NEW DELHI: The Centre on Monday introduced three bills in the Lok Sabha on the farm sector asserting the Minimum Support Price(MSP) for agriculture produce is here to stay as farmers in Punjab continued their protests against the proposed laws.
"I want to assure on behalf of the government that MSP was there, is there, and will continue to be there," Agriculture Minister Narendra Singh Tomar told the lower house on the first day of the Monsoon session of Parliament amid opposition by the Congress and other non-BJP parties against the legislations.
Tomar introduced 'The Farmers' Produce Trade And Commerce (Promotion And Facilitation) Bill' and 'The Farmers (Empowerment and Protection) Agreement on Price Assurance and Farm Services Bill', while Minister of State for Consumer Affairs, Food and Public Distribution Raosaheb Danve introduced 'The Essential Commodities (Amendment) Bill'.
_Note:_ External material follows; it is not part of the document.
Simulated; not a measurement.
{"formula": "LaAgAuIn", "space_group": "F-43m", "property": "orbital make-up of the electronic states", "method": {"name": "r²SCAN, with Löwdin's projections of the states", "program": "our DFT code", "known_error": "In our tests on 61 crystals, our DFT code and VASP agreed within 0.05 eV on a centre and 1 point on a share nine times in ten, but another choice of orbitals often changes a share by 10 to 60% of itself, and typically moves a centre by 0.1 eV, or by 0.3 for an early metal's d and 0.7 for a metal's p."}, "notes": ["Our DFT code projects the states on free atoms' orbitals, made orthogonal by Löwdin's method, and our own script averages over energy, so counts and shares are approximate.", "A shell's centre is the mean energy of the middle 80% of its filled states, over all its element's atoms, and its marks are the means around their 10% and 90% points. Its count includes its share of the bonds, so a formally empty shell has one too.", "Energies are from the Fermi level, and states are counted down to −12 eV, or −17 for La 5d, In 5s and In 5p. A shell may have gaps between its marks, so its centre is a mean and needn't be a level. Weight in a distant band can pull a mark far out, and the centre too.", "Densities of states are of both spins, and are converged to about 5%, except beside narrow peaks and in dips. Those at the Fermi level are averaged over about 0.1 eV, so beside a steep edge they take in its tail.", "The rest of the states lies in shells that aren't named, such as most elements' outer s, or in no orbital, as between the atoms. Most metals' empty p shells aren't projected on, so their neighbours' counts and shares take in part of that weight.", "The d shell of La is wide enough to take in part of the neighbours' states, so its weight in the filled states and at the Fermi level can be too high.", "The f shell of La is empty in the free atom, so its count is mixed in from other states, and its weight in the filled states and at the Fermi level depends much on the projection.", "These states are calculated without spin–orbit coupling, which would split Au 5d and In 5p."], "structure": {"cell": {"a": 7.192}, "sites": [["La", "4a", 0, 0, 0], ["Ag", "4c", 0.25, 0.25, 0.25], ["Au", "4d", 0.75, 0.75, 0.75], ["In", "4b", 0.5, 0.5, 0.5]], "relaxed_in": "r²SCAN", "starting_structure": "a calculated one from the Open Quantum Materials Database"}, "values": {"filled_shells": {"La 5d": {"electrons_per_atom": 2.4, "centre_eV": -2.47, "lower_mark_eV": -5.8, "upper_mark_eV": -0.3}, "La 4f": {"electrons_per_atom": 0.2, "centre_eV": -2.48, "lower_mark_eV": -5.2, "upper_mark_eV": -0.3}, "Ag 4d": {"electrons_per_atom": 9.7, "centre_eV": -4.97, "lower_mark_eV": -5.5, "upper_mark_eV": -4.1}, "Au 5d": {"electrons_per_atom": 9.6, "centre_eV": -4.51, "lower_mark_eV": -5.2, "upper_mark_eV": -3.7}, "In 5s": {"electrons_per_atom": 1.3, "centre_eV": -5.44, "lower_mark_eV": -7.0, "upper_mark_eV": -1.9}, "In 5p": {"electrons_per_atom": 2.3, "centre_eV": -2.19, "lower_mark_eV": -5.2, "upper_mark_eV": -0.3}}, "states_at_the_fermi_level_per_eV_per_atom": 0.37, "mean_states_per_eV_per_atom_in_ranges_from_the_fermi_level": {"−1.5 to 0 eV": 0.48, "−0.3 to 0 eV": 0.53, "0 to 0.3 eV": 0.29, "0 to 1.5 eV": 0.37}, "shares_at_the_fermi_level_percent": {"La 5d": 43, "In 5p": 34, "Au 5d": 4, "La 4f": 4, "Ag 4d": 3, "In 5s": 1, "the rest": 11}, "states_at_the_fermi_level_per_eV_per_atom_of_its_element": {"La 5d": 0.63, "La 4f": 0.056, "Ag 4d": 0.047, "Au 5d": 0.065, "In 5s": 0.016, "In 5p": 0.49}}, "ground_state": {"method": "r²SCAN", "program": "our DFT code", "energy_above_hull_meV_per_atom": 61, "magnetic_order": "none"}, "notes_on_the_results": {"notes": ["Within 1.5 eV of the Fermi level the density of states, per eV and atom and averaged over about 0.1 eV, is highest (0.93) at −0.40 eV. It stays above half of that from −0.68 to −0.12 eV. Within 1.5 eV of the Fermi level it is lowest (0.24) at +0.35 eV."]}, "run_times": {"this_property": ["Our DFT code, r²SCAN single point with density of states (4 atoms, 9×9×9 k-mesh, 16×16×16 k-mesh for the density of states): 28 s on 4 vCPUs (Intel Xeon)."]}}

The bills seek to replace the ordinances promulgated by the government earlier.
The opposition parties have alleged that the new laws will undermine the safety net provided to the farmers by the MSP system and will lead to their exploitation by big companies.
"This is a case of legislative overreach and a direct attack on the federal structure of the Constitution," Leader of the Congress in the Lok Sabha Adhir Ranjan Chowdhury said while opposing the bills.
Congress leader Rahul Gandhi took to Twitter to allege the ordinances were a "deadly attack" on farmers and agricultural labourers.
"The three 'black' ordinances of the Modi government are a deadly attack on farmers-agricultural labourers so that they do not get MSP and are also forced to sell their land to capitalists," the former Congress chief said.
Farmers in Punjab blocked several roads including the Amritsar-Delhi national highway and held agitations in different parts of the state to protest the farm ordinances.
While different farmers' outfits raised slogans against the Centre for bringing the "anti-farmer" ordinances and demanded their rollback, commuters faced inconvenience due to the road blockade as authorities diverted traffic through other roads.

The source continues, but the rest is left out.